The game master seems a bit frustrated over the course of events and has my character fall unconscious by fiat as some kind of beam hits her head. As befits the situation, I don't remember much about the rest of the game. It ends with the characters in a life boat, with some tentacles rising from the sea. We thank the game master. There is some after-play talk and the game master says something to the effect of having hoped that we could defeat the thing. Well, that is precisely what I asked at the very beginning, now wasn't it? The game was okay by my standards, anyway, but the game master felt a bit disappointed.

Actual Play


Sean_RDP's picture

Convention games are adventures in their own right, never knowing who will show up. And that is exciting, but it can lead to games not going the way everyone wants. Was the adventure a published one or one the GM had written for themself? 

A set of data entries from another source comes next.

Computed values

Crystal & System & Functional & Remark & Result \\
\hline
a free-standing (101) film of 7 cation layers cut from polar orthorhombic (Pca21) Hf0.5Zr0.5O2 & polar axis c, Hf and Zr in alternate planes, bare & r²SCAN+rVV10 & not checked against measurements & layer-averaged bond length for cation layer 1 (layer 1 at the positive polar face) 2.063 angstrom; layer-averaged bond length for cation layer 2 (layer 1 at the positive polar face) 2.128 angstrom; layer-averaged bond length for cation layer 3 (layer 1 at the positive polar face) 2.131 angstrom; layer-averaged bond length for cation layer 4 (layer 1 at the positive polar face) 2.123 angstrom; layer-averaged bond length for cation layer 5 (layer 1 at the positive polar face) 2.135 angstrom; layer-averaged bond length for cation layer 6 (layer 1 at the positive polar face) 2.108 angstrom \\
a free-standing (101) film of 5 cation layers cut from tetragonal (P42/nmc) ZrO2 & indexed on a 3.6 × 3.6 × 5.2 Å cell, with 4 × (O replaced by 2 F) on each face per 45 Å² cell & r²SCAN+rVV10 & not checked against measurements; it may have no barrier to the lower form; only metastable & layer-averaged bond length for cation layer 1 (layer 1 outermost, both faces averaged) 2.135 angstrom; layer-averaged bond length for cation layer 2 (layer 1 outermost, both faces averaged) 2.125 angstrom; layer-averaged bond length for cation layer 3 (layer 1 outermost, both faces averaged) 2.143 angstrom \\
3-cation-layer rutile (P42/mnm) SnO$_2$(001) slab in vacuum & without adsorbed species & r²SCAN+rVV10 & not checked against measurements & layer-averaged bond length for cation layer 1 (layer 1 outermost, both faces averaged) 1.984 angstrom; layer-averaged bond length for cation layer 2 (layer 1 outermost, both faces averaged) 2.099 angstrom \\
a free-standing (0001) film of 2 cation layers cut from wurtzite (P63mc) GaN & 2×2 cell, with 3 × (OH⁻ added on the positive face and H⁺ added on the negative face) per 35 Å² cell & r²SCAN+rVV10 & not checked against measurements & layer-averaged bond length for cation layer 1 (layer 1 at the positive polar face) 1.942 angstrom; layer-averaged bond length for cation layer 2 (layer 1 at the positive polar face) 1.940 angstrom \\
freestanding (010)-oriented HfO$_2$ thin film 6 cation layers thick, cut from the ferroelectric orthorhombic Pca2_1 phase & polar axis ∥ c, uncapped, with in-plane lattice relaxation, areas quoted as cut & r²SCAN+rVV10 & not checked against measurements & layer-averaged bond length for cation layer 1 (layer 1 outermost, both faces averaged) 2.075 angstrom; layer-averaged bond length for cation layer 2 (layer 1 outermost, both faces averaged) 2.129 angstrom; layer-averaged bond length for cation layer 3 (layer 1 outermost, both faces averaged) 2.137 angstrom \\
unsupported (100) thin film of brookite-phase TiO$_2$ with 8 cation layers & indices based on a 9.2 × 5.4 × 5.1 Å unit cell, bare surfaces & r²SCAN+rVV10 & not checked against measurements & layer-averaged bond length for cation layer 1 (layer 1 outermost, both faces averaged) 1.852 angstrom; layer-averaged bond length for cation layer 2 (layer 1 outermost, both faces averaged) 1.940 angstrom; layer-averaged bond length for cation layer 3 (layer 1 outermost, both faces averaged) 1.943 angstrom; layer-averaged bond length for cation layer 4 (layer 1 outermost, both faces averaged) 1.943 angstrom \\
a free-standing (0001) film of 10 cation layers cut from wurtzite (P63mc) AlN & 2×2 cell, with 1 × (N³⁻ added on the positive face and N³⁻ taken off on the negative face) per 33 Å² cell & r²SCAN+rVV10 & not checked against measurements & layer-averaged bond length for cation layer 1 (layer 1 at the positive polar face) 1.898 angstrom; layer-averaged bond length for cation layer 2 (layer 1 at the positive polar face) 1.890 angstrom; layer-averaged bond length for cation layer 3 (layer 1 at the positive polar face) 1.887 angstrom; layer-averaged bond length for cation layer 4 (layer 1 at the positive polar face) 1.887 angstrom; layer-averaged bond length for cation layer 5 (layer 1 at the positive polar face) 1.887 angstrom; layer-averaged bond length for cation layer 6 (layer 1 at the positive polar face) 1.887 angstrom \\
free-standing (0001)-cut membrane of corundum-structured Al$_2$O$_3$ (R-3c) comprising 8 cationic layers & both surfaces with 1 × (2 Cl in place of one O) per 20 Å² cell each, indexed to a 4.8 Å × 4.8 Å × 13.0 Å cell & r²SCAN+rVV10 & not checked against measurements & layer-averaged bond length for cation layer 1 (layer 1 outermost, both faces averaged) 1.935 angstrom; layer-averaged bond length for cation layer 2 (layer 1 outermost, both faces averaged) 1.896 angstrom; layer-averaged bond length for cation layer 3 (layer 1 outermost, both faces averaged) 1.897 angstrom; layer-averaged bond length for cation layer 4 (layer 1 outermost, both faces averaged) 1.898 angstrom \\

Calculations on chalcopyrite CuInSe2 [I-42d] with PBEsol yield a lattice constant a of 5.758 Å, a lattice constant c of 11.59 Å, a density of 5.814 g/cm³, a mean distance to the nearest neighbour of 2.447 Å and a shortest distance between two atoms of 2.391 Å. In the lab, CuInSe2 (I-42d) shows a = 5.784, c = 11.622 Å (300 K, powder X-ray diffraction) and a density of 5.65 g/cm³ (chalcopyrite).

With r2SCAN, we obtain for Se<sub>P</sub> (site 5 of 6) in In<sub>4</sub>Ga<sub>3</sub>P<sub>6</sub>As [Cm] (1 in 12) a lattice constant a of 17.75 Å, a lattice constant b of 4.120 Å, a lattice constant c of 9.962 Å, a mean distance from the doped site to its 4 nearest neighbours of 2.653 Å and a change in volume per atom of 1.966 %.

Calculations on ordered Cd<sub>0.5</sub>Mg<sub>0.5</sub>WO<sub>4</sub> [P2] with PBE yield a lattice constant a of 4.906 Å, a lattice constant b of 5.893 Å and a lattice constant c of 5.073 Å.

Calculations on ThGeTe [I4/mmm] with r2SCAN yield a lattice constant a of 4.227 Å, a lattice constant c of 18.42 Å, a density of 8.723 g/cm³, a mean distance to the nearest neighbour of 3.103 Å and a shortest distance between two atoms of 2.989 Å. Measurements on ThGeTe (tetragonal) find a density of 8.97 g/cm³ (powder, X-ray density).

With PBE, we obtain for Ga substituting for Zn in MgZn3Te4 [P-43m] (16.7% Ga) a lattice constant a of 6.319 Å, a mean distance from the doped site to its 4 nearest neighbours of 2.803 Å and a change in volume per atom of 2.593 %.

Calculations on NbCo<sub>2</sub>SbS<sub>2</sub> [Pmn2<sub>1</sub>] with PBEsol yield a lattice constant a of 3.625 Å, a lattice constant b of 9.299 Å, a lattice constant c of 5.658 Å, a density of 6.907 g/cm³, a mean distance to the nearest neighbour of 2.309 Å and a shortest distance between two atoms of 2.264 Å.

Calculations on V<sub>3</sub>Ga [Cmmm] with PBE yield a lattice constant a of 3.194 Å, a lattice constant b of 4.111 Å, a lattice constant c of 8.441 Å, a density of 6.667 g/cm³, a mean distance to the nearest neighbour of 2.603 Å and a shortest distance between two atoms of 2.603 Å. In experiments on V3Ga (A15 (Cr3Si type), Pm-3n), the density is 6.6 g/cm³.

With PBE+D3(BJ), we obtain for ordered W<sub>0.5</sub>Mo<sub>0.5</sub>SeTe [P3m1] a lattice constant a of 3.382 Å and a lattice constant c of 13.23 Å.

With PBEsol, we obtain for Mo<sub>Nb</sub> in C11b NbSi<sub>2</sub> (1 in 9) a lattice constant a of 3.248 Å, a lattice constant c of 8.150 Å, a mean distance from the doped site to its 10 nearest neighbours of 2.655 Å and a change in volume per atom of -0.930 %.

Calculations on Bi<sub>3</sub>SbSeTe<sub>5</sub> [P1] with PBE+D3(BJ) yield a lattice constant a of 4.317 Å, a lattice constant b of 7.463 Å, a lattice constant c of 10.40 Å, a density of 7.481 g/cm³, a mean distance to the nearest neighbour of 3.006 Å and a mean distance from Se to its 3 nearest neighbours of 2.900 Å.

With PBE+D3(BJ), we obtain for N<sub>S</sub> in BiSbSTe<sub>2</sub> [R3m] (1 in 7) a lattice constant a of 4.155 Å, a lattice constant c of 29.17 Å, a mean distance from the doped site to its 6 nearest neighbours of 2.777 Å and a change in volume per atom of -1.699 %.

With PBEsol, we obtain for Sb substituting for Ge in Pt2GeSi [Pmc21] (1 in 8) a lattice constant a of 3.686 Å, a lattice constant b of 6.034 Å, a lattice constant c of 5.698 Å, a mean distance from the doped site to its 8 nearest neighbours of 2.755 Å and a change in volume per atom of 1.831 %.

Calculations on PdAu [R-3m] with PBEsol yield a lattice constant a of 2.820 Å, a lattice constant c of 13.71 Å, a density of 16.00 g/cm³, a mean distance to the nearest neighbour of 2.806 Å and a shortest distance between two atoms of 2.806 Å.

With PBE, we obtain for Ti<sub>Nb</sub> in ordered KTa<sub>0.5</sub>Nb<sub>0.5</sub>O<sub>3</sub> [R3m] (1 in 4) a lattice constant a of 5.705 Å, a lattice constant c of 14.00 Å, a mean distance from the doped site to its 6 nearest neighbours of 2.034 Å and a change in volume per atom of -0.620 %.

With PBE+D3(BJ), we obtain for MoSSe [P-3m1] a lattice constant a of 3.211 Å, a lattice constant c of 12.40 Å, a density of 6.211 g/cm³, a mean distance to the nearest neighbour of 2.444 Å and a mean spacing of the layers of 6.199 Å.

Calculations on ordered Ge<sub>0.75</sub>Si<sub>0.25</sub> [Cm] with PBEsol yield a lattice constant a of 14.75 Å, a lattice constant b of 3.963 Å and a lattice constant c of 9.454 Å.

I remember no discussion of a published adventure, so I guess it was custom.

Sean_RDP's picture

I wonder if that had something to do with how they characterized play for the adventure.  Really just speculating on my part. 

But an adventure I write for a convention is going to be personal and I have a personal stake in people liking or enjoying it. That can affect GM behaviors. 

I say that especially as I am currently working on 2 adventures for 2 upcoming conventions and trying to apply good design ideas and also form a certain emotional distance from them.

I sympathize with your question to the GM, and think it points to a possible problem with CoC or a certain type of RPG culture.

In the CoC adventures I've played and run (many years ago), the GM expected the players to struggle … and then gracefully accept and even enjoy defeat.

So you try to complete the mission and experience growing dread at the futility of your efforts and approaching loss of  control of your PC (when he goes technically insane and becomes an NPC -- though I don't remember if that's what the rules actually say).

I'm neither defending this set-up nor saying there is no other way. Apparently, this GM expected you to try your best and was willing to let you succeed -- or fail (which I find commendable) and presumably had an appropriate scenario.

As for his answer, my guess is that he did not want to be tagged as not being into 'proper roleplaying' (portraying various emotions like panic, not going for optimum tactics etc.).

It might have been that I overplayed the character's delusion and thereafter their will to just leave the situation.

I think the game master did not use force, aside from having my character go unconscious by fiat, but that was to retain party unity (essentially), so qualitatively different from forcing a certain outcome in a traditional party-based play paradigm.

You might be correct about the last comment concerning what I would say real roleplaying.